Your father was Ervil LeBaron, a polygamist cult leader who had 13 wives, more than 50 children, and has been described as the Mormon Charles Manson for his involvement in numerous murders. How would you describe him?
He was mentally ill. Had he gotten the mental health care that he needed at an early age, we wouldn’t even be having this conversation because I probably wouldn’t exist. The couple of times I got to be with him, it was all about him.
Your memoir, The Polygamist’s Daughter, recounts a childhood spent on the run. Why did your mother and her sister-wives repeatedly move you and your siblings?

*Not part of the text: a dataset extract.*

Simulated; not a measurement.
{"formula": "Mg2CrV3O8", "space_group": "R-3", "property": "magnetic ordering temperature, exchange couplings and magnons", "method": {"name": "r²SCAN+U (U = 1 eV on Cr and 1 eV on V) fit to collinear orders' energies, with a classical Monte Carlo", "program": "The DFT code and UppASD 6.0.2", "known_error": "On oxides and fluorides with a U it was mostly too low, and came within a quarter of the measured ordering temperature for 7 of 9 in our first test but only 1 of 11 in a second, where it gave 0.1 to 2 times the measured one, and it was far too high for a ferromagnetic iodide."}, "notes": ["The couplings are from the energies of collinear orders, with the relaxed crystal held. 24 runs were made, in cells of up to 28 atoms. The k-meshes have 32 to 64 points.", "In a ferrimagnet the Curie–Weiss temperature describes only the susceptibility far above the transition, and says little about the transition itself.", "The Curie–Weiss temperature is much rougher than an ordering temperature, and can have the wrong sign where couplings compete.", "A coupling's neighbours are the number of such pairs that an atom of its first site has, on average.", "With a U the couplings and magnons may still be too strong. Classical spins order too low, which can hide that in the temperature.", "The remaining notes are on the crystal's structure and ground state.", "In our tests on oxides, the gap in r²SCAN with a U missed measured ones by 0.5 eV on average, and was about as often too wide as too narrow.", "r²SCAN+U can choose the wrong magnetic order, or give one to a crystal that really has none.", "With a U, an order of the d orbitals can distort a crystal far more than it really does."], "values": {"curie_temperature_K": 77, "mean_field_temperature_K": 143, "curie_weiss_temperature_K": -102, "model_keeps_the_order": true, "magnon_bandwidth_meV": 37, "spin_wave_stiffness_meV_Å2": 86, "exchange_stiffness_pJ_per_m": 0.7, "mean_spins_with_what_they_induce_μB": {"Cr": 3.0, "V": 2.0}, "chief_couplings": [{"pair": "Cr–V", "distance_Å": 2.97, "neighbours": 6, "spins": "opposed", "J_meV": -9.4}, {"pair": "Cr–V", "distance_Å": 5.15, "neighbours": 6, "spins": "opposed", "J_meV": 0.26}, {"pair": "Cr–V", "distance_Å": 5.15, "neighbours": 6, "spins": "opposed", "J_meV": -0.15}, {"pair": "V–V", "distance_Å": 2.97, "neighbours": 4, "spins": "parallel", "J_meV": 3.3}, {"pair": "V–V", "distance_Å": 5.15, "neighbours": 4, "spins": "parallel", "J_meV": -0.46}, {"pair": "V–V", "distance_Å": 5.95, "neighbours": 2, "spins": "parallel", "J_meV": -1.1}, {"pair": "V–V", "distance_Å": 5.95, "neighbours": 2, "spins": "parallel", "J_meV": -0.5}, {"pair": "V–V", "distance_Å": 5.95, "neighbours": 2, "spins": "parallel", "J_meV": 0.5}]}, "structure": {"cell": {"a": 5.946, "c": 14.558}, "sites": [["Mg", "6c", 0, 0, 0.3745], ["Cr", "3a", 0, 0, 0], ["V", "9d", 0.5, 0, 0.5], ["O", "6c", 0, 0, 0.2388], ["O", "18f", 0.0274, 0.5053, 0.7516]], "relaxed_in": "r²SCAN+U (U = 1 eV on Cr and 1 eV on V)", "starting_structure": "a guess, made by putting other elements into another crystal's structure, and relaxing or resizing it with learned potentials"}, "ground_state": {"method": "r²SCAN+U", "program": "dft", "energy_above_hull_meV_per_atom": 2, "magnetic_order": "ferrimagnetic"}, "notes_on_the_results": {"notes": ["They are fitted to E = −Σ J e·e over pairs of unit vectors, so a positive J favours parallel spins. There are 16 couplings, out to 6.6 Å, which take in those of longer bonds. Of the couplings, 8 are too small to tell from none, and taken as none. The fit misses the energies by 0.13 meV per spin, where those energies span 28 meV per spin.", "All of one atom's couplings add up to: Cr +55.5, V +27.8 meV. In such a sum each counts as positive where it favours this order. In the model, parallel spins lie 28 meV per spin above this order, with the structure held.", "In the model this order is stable against every small turn, so no spiral, canting or other order lies lower.", "The magnons are from linear spin-wave theory without anisotropy. Their stiffness is the geometric mean of three principal values that run from 57 to 200 meV Å².", "With the same couplings, quantum spins that all had one S would have mean-field and Curie–Weiss temperatures (S + 1)/S times as large as these classical ones. But the model's moments differ in size, and if the real spins do too, no such factor holds.", "The remaining notes are on the crystal's structure and ground state.", "The crystal's structure is within 0.1 Å of space group R-3m.", "The crystal's relaxation began in space group R-3m with 14 atoms in the primitive cell, and didn't keep that symmetry."]}, "run_times": {"this_property": ["r²SCAN+U single point, 7 runs (spin-polarised): from 10 s (14 atoms, 4×4×4 k-mesh) to 29 s (28 atoms, 32 k-points) on 4 vCPUs (AMD EPYC), summing to 2.7 min.", "r²SCAN+U single point, 17 runs (28 atoms, spin-polarised): from 18 s to 43 s (both of those: 36 k-points) on 16 vCPUs (AMD EPYC), summing to 7.8 min.", "UppASD, classical Heisenberg Monte Carlo temperature scan with the model's ground state and spin waves (4 spins and 39 couplings per cell, supercells of some thousands of spins): 13 s on 16 vCPUs (Intel Xeon).", "Together these used 2.3 vCPU-hours."]}}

When I was 3, my dad ordered the first hit on his own brother, Joel LeBaron. From that time on until I ran away, when I was 13, we lived life on the run trying to stay ahead of the law. It was the FBI raiding our houses. If we were in Mexico, it was the Mexican police.
The opening scene of the book takes place on your driveway in Dallas, when you were 7. Why did you choose that moment?

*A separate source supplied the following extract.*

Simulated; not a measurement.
{"formula": "Sr3Co2O6", "space_group": "C2/c", "property": "orbital make-up of the electronic states", "method": {"name": "r²SCAN+U (U = 2.3 eV on Co), with Löwdin's projections of the states", "program": "our DFT code", "known_error": "In our tests on eleven compounds of Cr to Ni, VASP's U, which acts on other orbitals than our DFT code's, gave the d states 1 to 9 points more of the valence edge, in one made the lowest empty state another band's, and moved the d states' centre up by up to 0.4 eV and the anion's p down by up to 0.6 in the five where those were compared, while another choice of orbitals often changes a share by 10 to 60% of itself."}, "notes": ["Our DFT code projects the states on free atoms' orbitals, made orthogonal by Löwdin's method, and our own script averages over energy, so counts and shares are approximate.", "A shell's centre is the mean energy of the middle 80% of its filled states, over all its element's atoms, and its marks are the means around their 10% and 90% points. Its count includes its share of the bonds, so a formally empty shell has one too.", "What a shell has below the lowest energy that is counted, as in the 2s bands of N, O and F, is left out, so its count can be short.", "Energies are from the valence-band top, and states are counted down to −12 eV. A shell may have gaps between its marks, so its centre is a mean and needn't be a level. Weight in a distant band can pull a mark far out, and the centre too.", "The U lowers the filled states of the shell that it acts on and raises the empty ones, so these figures depend on its size.", "The shares of the highest filled and the lowest empty state are means over any states that are degenerate with them. Those within 0.3 eV can differ, since a flatter band nearby can outweigh that state.", "The rest of the states lies in shells that aren't named, such as most elements' outer s, or in no orbital, as between the atoms. Most metals' empty p shells aren't projected on, so their neighbours' counts and shares take in part of that weight.", "The empty d shell of Sr is projected on for the shares, and not for the counts.", "The d shell of Sr is wide enough to take in part of the neighbours' states, so its weight in the filled states can be too high.", "The remaining notes are on the crystal's structure and ground state.", "In our tests on oxides, the gap in r²SCAN with a U missed measured ones by 0.5 eV on average, and was about as often too wide as too narrow.", "r²SCAN+U can choose the wrong magnetic order, or give one to a crystal that really has none.", "With a U, an order of the d orbitals can distort a crystal far more than it really does."], "caution": "The crystal's structure or ground state is in some doubt; see the notes after the results.", "structure": {"cell": {"a": 9.001, "b": 9.531, "c": 6.512, "beta": 95.2}, "sites": [["Sr", "4e", 0, 0.1171, 0.25], ["Sr", "8f", 0.1872, 0.4331, 0.3802], ["Co", "4c", 0.25, 0.25, 0], ["Co", "4e", 0, 0.7448, 0.25], ["O", "8f", 0.0609, 0.3431, 0.0254], ["O", "8f", 0.1255, 0.0937, 0.9061], ["O", "8f", 0.2225, 0.3124, 0.7173]], "relaxed_in": "r²SCAN+U (U = 2.3 eV on Co)", "starting_structure": "a calculated one from the Materials Project"}, "values": {"filled_shells": {"Co 3d": {"electrons_per_atom": 7.0, "centre_eV": -3.24, "lower_mark_eV": -6.3, "upper_mark_eV": -0.4}, "O 2p": {"electrons_per_atom": 5.2, "centre_eV": -2.28, "lower_mark_eV": -4.4, "upper_mark_eV": -0.6}}, "shares_within_0.3_eV_of_the_valence_band_top_percent": {"O 2p": 52, "Co 3d": 43, "Sr 4d": 3, "the rest": 2}, "shares_within_0.3_eV_of_the_conduction_band_bottom_percent": {"Co 3d": 84, "O 2p": 13, "Sr 4d": 2, "the rest": 2}, "shares_of_the_highest_filled_state_percent": {"O 2p": 56, "Co 3d": 41, "Sr 4d": 2, "the rest": 2}, "shares_of_the_lowest_empty_state_percent": {"Co 3d": 87, "O 2p": 9, "Sr 4d": 1, "the rest": 2}}, "ground_state": {"method": "r²SCAN+U", "program": "our DFT code", "energy_above_hull_meV_per_atom": 0, "magnetic_order": "antiferromagnetic", "kind_of_order_is_decided_in_this_method": false}, "notes_on_the_results": {"notes": ["The remaining notes are on the crystal's structure and ground state.", "The crystal's relaxation began in space group R-3c with 22 atoms in the primitive cell, and didn't keep that symmetry.", "The electrons with a U may settle in several states, and this is the lowest that a search found in this cell."]}, "run_times": {"this_property": ["Our DFT code, r²SCAN+U single point with density of states, 2 runs (44 atoms, 36 k-points, 378-point k-mesh for the density of states, spin-polarised): 6.0 to 8.7 min each on 16 vCPUs.", "Of these, the runs added for the analysis of the shells (methods run: r²SCAN+U) used 2.3 vCPU-hours.", "Of these, the runs added for the analysis of the band edges (methods run: r²SCAN+U) used 97 vCPU-minutes.", "A calculation may also rest on runs that weren't added for it."]}}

I’ve been through a lot of counseling, and I always thought that the emotional distress that has been a part of my life for a long time started when I was 7 and sent to Mexico shortly after my mom left that day. Separated from my mom for all that time, that’s when life shifted for me. I’m going to get emotional talking about it. The counselor that I’ve been working with recently specializes in post-traumatic stress, and when she let me know that she was seeing anxiety triggered by post-traumatic stress, it was like, oh, wow, well that makes sense.
You were sent to Mexico as child to audition as a potential wife for a man named Rafael. Did your mom talk to you about that before she left?
It was just a matter of fact. One day we would be somebody’s wife, and we knew it.
Did you or your siblings ever say, wow, this seems like a terrible plan?
You’re taught to not create problems or cause waves and to accept what’s happening. The ones who didn’t were beaten.
When you were 13, you literally walked away from your mother—for miles—to go live with an older sister, Lillian, who was on the fringes of the cult. How were you able to leave?
I had a lot of bitterness of soul about the injustices that happened in Denver. In Denver, we were dumpster diving in Goodwill boxes for clothes and behind grocery stores for food. When we moved to Houston, we were under Lillian and her husband Mark’s authority. We actually had a life that was stable and consistent. I felt cool in my Gloria Vanderbilt jeans that I was able to save up and buy. And then, gosh, you find out your mom’s going to go back to Denver to the hellhole and the squalor. Something just rose up in me. It was like, No, not this girl.
On June 27, 1988, the infamous “4 O’Clock Murders” took place, when people were killed simultaneously across Texas on the anniversary of Mormon founder Joseph Smith’s martyrdom. One of your brothers was killed in Irving. Mark was shot and killed at his used appliance store in Houston. Were you still living with him and Lillian at the time?
Yes. I was supposed to be at work with Mark that day, and I would have been killed by my own brother, my full-blooded brother. He’s currently serving a life sentence in prison.
Considering the chaos of your childhood, what was your biggest goal for your own children, who are now grown?
Having all five of my kids graduate from Guyer High School in Denton is probably one of my proudest accomplishments. After the life that I knew growing up, I just wanted to be able to give my children that stability, roots, a place to call home. A hometown.
The Polygamist’s Daughter (Tyndale Momentum) was published March 21.